Php – How to build large MySQL INSERT query in PHP without wasting memory

mysqlphp

I have code looking something like this:

$data = file_get_contents($tempFile); // perhaps 30MB of file data, now in PHP's memory
$hash = md5($data);
$query = "INSERT INTO some_table
          SET BlobData = '" . mysql_real_escape_string($data) . "',
          BlobHash = '$hash'
          ";
mysql_query($query);

I know this isn't very efficient as each of the '.' operators will reallocate a bigger memory block and the 30MB string will be copied several times.

Is there anything more efficient than the following solution?

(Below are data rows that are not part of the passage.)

DFT results

gaseous Ru(Me-amd)(CO)2, name: dicarbonyl(N,N'-dimethylacetamidinato)ruthenium | ωB97M-V without VV10//ωB97X-D3(BJ) | net dipole moment 4.00 D
an isolated pair of neutral Mn and Y atoms, lowest electronic state found, relative to the separate atoms | scalar-relativistic Hartree-Fock (remark: not checked against measurements) | pair potential V(r) at r = 2 Å 4.013 eV | pair potential V(r) at r = 2.2 Å 2.274 eV
cyclo[CH2CH2CH2CH2CHCH] adsorbed on Si/Ti-terminated C54-TiSi2(131) (axes a < b < c) | detailed balance with unit sticking on optB88-vdW//rev-vdW-DF2 (remark: the same calculation in rev-vdW-DF2 missed its lab check on binding energies) | log₁₀ of the desorption rate coefficient in s⁻¹ at 200 °C 6.0 | log₁₀ of the desorption rate coefficient in s⁻¹ at 300 °C 8.1 | log₁₀ of the desorption rate coefficient in s⁻¹ at 400 °C 9.5
non-crystalline In–Ga–Zn oxide with [In]:[Ga]:[Zn] = 2:1:3, O atom (bonded to 4 In; 2.73 Å from the defect) at an O vacancy holding two H (charge +2; as one H on metal and a hydroxyl; the missing O was bonded to 1 In and 2 Zn; nearest metals Zn at 1.9 Å, In at 2.2 Å, Zn at 2.4 Å, In at 3.1 Å and Zn at 3.6 Å) | r2SCAN (remark: not checked against measurements; a learned potential made the glass; without the cell's charged background, about 0.2 eV higher per unit of positive charge; with the core hole its sign may differ) | O 1s binding energy shift in the initial-state approximation, relative to the O mean in the pristine film 0.52 eV | change in the atom's initial-state O 1s binding energy on introducing the defect 0.44 eV
non-crystalline In–Ga–Zn oxide with [In]:[Ga]:[Zn] = 2:1:2, O atom (bonded to 2 In, 1 Ga and 1 Zn at 1.86 to 2.20 Å), melt-quench model no. 2, without defects | HSE06 on r2SCAN geometries (remark: such values missed their lab check; a learned potential made the glass) | ¹⁷O C_Q -2.51 MHz
monoclinic ZrO2, Li on the Zr site, spin state with total moment 1 μB for defect charge 0 and 0 μB for defect charge -1 | HSE06 (remark: such energies were too low in their lab check) | vertical emission energy for radiative electron capture at charge state 0 2.09 eV | vertical defect-to-conduction-band transition energy, initial charge -1 5.11 eV
amorphous Ga-Zn mixed oxide with a molar Ga-to-Zn ratio of 5:1, Ga atom (bonded to 5 O; 3.50 Å from the defect) at an O vacancy (charge +2; the missing O was bonded to 3 Ga; nearest metals Ga at 2.3 Å, Ga at 2.3 Å, Ga at 2.6 Å, Ga at 2.8 Å and Ga at 3.5 Å) | r2SCAN (remark: such values missed their lab check; a learned potential made the glass) | ⁷¹Ga quadrupolar coupling constant C_Q -12.4 MHz | electric-field-gradient (EFG) asymmetry η 0.62
alpha-quartz SiO2 [P3221], Mg on Si's site next to a vacancy of O, in its lowest form at each charge | DD-r2SCAN (remark: its two charges lie on unlike sites or axes; not checked against measurements) | trap level E_t − E_v (-1/-2) 7.22 eV | pressure derivative of the (-1/-2) level position above the valence-band maximum -34 meV/GPa | d(E_C − E_T)/dp, -1/-2 level 163 meV/GPa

$data = file_get_contents($tempFile); // perhaps 30MB of file data, now in PHP's memory
$hash = md5($data);
$query = "INSERT INTO some_table SET BlobData = '%s', BlobHash = '$hash'";
mysql_query(sprintf($query, mysql_real_escape_string($data)));

Best Solution

You have two issues here:

#1, there are several different ways you can compute the MD5 hash:

  • Do as you do and load into PHP as a string and use PHP's md5()
  • Use PHP's md5_file()
  • As of PHP 5.1+ you can use PHP's streams API with either of md5 or md5_file to avoid loading entirely into memory
  • Use exec() to call the system's md5sum command
  • Use MySQL's MD5() function to compute the hash

Since these are all trivial to implement it would be easy for you to implement and benchmark them all for memory usage and speed. Here are some benchmarks showing system md5 via exec to be a lot faster than PHP's md5_file as file size increases. Doing it your way is definitely the worst way as far as memory usage is concerned.

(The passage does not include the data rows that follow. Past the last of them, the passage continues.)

Ba3SiO3 (No. 63) by r²SCAN → volumetric mass density 5.28 g/cc, atomization energy per atom 5.27 eV/atom
Cs5AuSn4 (Cm) by r²SCAN → magnetization M 0.00 μ_B/atom
NiFeVO4 (No. 91) by r2SCAN+U → volumetric mass density 5.22 g/cc, formation energy with respect to competing phases -19 meV atom⁻¹
BaFe3Ge5 (P6/mmm) by r²SCAN (remark: the magnetic order is undecided) → maximum local moment m_max 2.55 Bohr magnetons, magnetization 0.48 T, modulus of the electron spin polarization P(EF) 15 %, energy by which FM order is favored over the best competing order 1.7 meV per magnetic atom
beta-NaFeO2-type MgSnN2 by r²SCAN → magnetization M 0.00 μ_B/atom
Ba3BiN (Pm-3m) by HSE → calculated E_gap 0.51 eV
K3Sb2 (P4/mbm) by r²SCAN → V/N 41.2 Å³ per atom
Fe6ZnInH2 (No. 225) by r²SCAN → E_form 0.05 eV/atom
MgF2·5H2O (No. 15) by r2SCAN+D3 → volumetric mass density 1.62 g/cc, formation energy with respect to competing phases 32 meV atom⁻¹
LuMnGe (No. 129) by r²SCAN → E_form -0.66 eV/atom
HoIr2BeSi (I4mm) by GGA-PBE → V/N 15.7 Å³ per atom
GdMgAu2 (No. 194) by GGA-PBE → volumetric mass density 10.86 g/cc, formation energy with respect to competing phases -23 meV atom⁻¹, atomization energy per atom 3.58 eV/atom, density of states at the Fermi level 0.75 per eV per atom
FeCo3Rh4 (No. 229) by r²SCAN → maximum local moment m_max 3.39 Bohr magnetons, magnetization 1.59 T, modulus of the electron spin polarization P(EF) 77 %, energy by which FM order is favored over the best competing order 68 meV per magnetic atom
Fe3RhN (No. 123) by r²SCAN → V/N 11.8 Å³ per atom
tetragonal TlS (I4/mcm) by HSE → calculated E_gap 1.07 eV [measured: band gap = 0.96 eV (single crystal, thermal gap from intrinsic conductivity normal to the cleavage plane)]
K2CdO2 (No. 60) by GGA-PBE → E_form -1.14 eV/atom
LiCoPO4 (No. 62) by r2SCAN+U → calculated minimum vertical gap between the valence and conduction bands 3.39 eV [measured: optical gap = 4.6 eV (powder, main absorption edge in diffuse reflectance)]
RbNaPbF6 (No. 149) by r²SCAN → magnetization M 0.00 μ_B/atom
Mg2MoO5 (No. 15) by GGA-PBE → magnetization M 0.00 μ_B/atom
BaHfN2 (P4/nmm) by DD-r2SCANH with spin-orbit coupling → calculated E_gap 2.57 eV [measured: band gap = 2.17 eV (polycrystal, optical absorption edge)]
NaCaFeH6 (F-43m) by r²SCAN → magnetization M 0.00 μ_B/atom
Nb6RhGe (No. 200) by GGA-PBE → V/N 17.2 Å³ per atom
KTh2S4Cl (No. 140) by HSE06+D3 → E_form -2.07 eV/atom
Mn4FeCo7Si4 (Amm2) by r²SCAN → maximum local moment m_max 3.09 Bohr magnetons, magnetization 1.28 T, modulus of the electron spin polarization P(EF) 100 %, energy by which FM order is favored over the best competing order 66 meV per magnetic atom
Si2B2ON4 (No. 5) by r²SCAN → magnetization M 0.00 μ_B/atom
Fe7Pt (Im-3m) by r²SCAN → volumetric mass density 9.84 g/cc, formation energy with respect to competing phases 0 meV atom⁻¹, atomization energy per atom 4.91 eV/atom, density of states at the Fermi level 0.33 per eV per atom
nitratine (NaNO3) (No. 167) by GGA-PBE → magnetization M 0.00 μ_B/atom
LuOF (P21/c) by HSE → calculated minimum vertical gap between the valence and conduction bands 6.60 eV
BaSi6ON8 (No. 58), gap: G0W0, wavelength: 589, thickness: 500 by r2SCAN with independent particles and G0W0's gap, at long wavelengths → index of refraction n(λ → ∞) at the independent-particle level 1.90, long-wavelength birefringence in the independent-particle approximation 0.016
LaScBr3Cl3 (No. 146) by GGA-PBE → E_form -2.08 eV/atom
NdMnReO6 (No. 7) by r2SCAN+U → V/N 13.2 Å³ per atom
CaTa2O5Cl2 (No. 139) by r2SCAN+rVV10 → magnetization M 0.00 μ_B/atom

#2, mysql_real_escape_string performs a database query, so you're actually transmitting your blob data to the database, getting it back as a string, and transmitting it again(!) with the INSERT query. So it's traveling to/from the DB server 3x instead of 1x and using 2x the memory in PHP.

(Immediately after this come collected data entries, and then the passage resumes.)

Computed values

crystal; symmetry; system; theory; result
CCuNb2S2; P3m1; -; PBEsol; "N(E) within ~0.2 eV of E_F 0.279 states/eV per atom; orientationally averaged unscreened plasma frequency 3.903 eV; free-carrier plasma energy in the ab plane 4.621 eV; c-axis unscreened plasma energy 1.733 eV; mean ρ_0 × λ over crystal directions 18.23 10⁻¹⁶ Ω m²; resistivity–mean free path product in the basal plane 13.23 10⁻¹⁶ Ω m²"
HfSn2Te6; P-3m1; +2% biaxial strain in the (0001) plane; LDA; N(E) within ~0.2 eV of E_F 0.382 states/eV per atom
MoP; P-6m2; +2.4% shear strain between [11-20] and [0001]; rSCAN; "N(E) within ~0.2 eV of E_F 0.382 states/eV per atom; average v_F 6.308 10⁵ m/s"
CaIr2Ti2; I4/mmm; -; r2SCAN-L; N(E) within ~0.2 eV of E_F 0.837 states/eV per atom
GeSi3; Cc; -; MS2; N(E) within ~0.2 eV of E_F 0.037 states/eV per atom
CdGaIrRh; F-43m; -; LDA; "N(E) within ~0.2 eV of E_F 0.303 states/eV per atom; average v_F 7.417 10⁵ m/s"
Ge3Hg4Si; R3m; using the Sn4SiGe3 cell parameters; r2SCAN; N(E) within ~0.2 eV of E_F 0.337 states/eV per atom
BaNiPF; P4/nmm; +0.8% biaxial strain in the (001) plane; PBEsol; "N(E) within ~0.2 eV of E_F 0.410 states/eV per atom; E_strain 0.984 meV per atom; mean biaxial stress (tension positive) 0.873 GPa"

It's going to be more efficient to use PHP5 prepared statements and only send this data to the database once. Read the linked article section, you'll see it mentions that when you are binding parameters, you can use the blob type to stream blob data to the DB in chunks. The PHP docs for mysqli_stmt::send_long_data have a great simple example of this that INSERTs a file into a blob column just like you are.

By doing that, and by using either the streams API, md5_file or exec with the system md5 command, you can do your entire INSERT without ever loading the entire file into memory, which means memory usage for your series of operations can be as low as you want!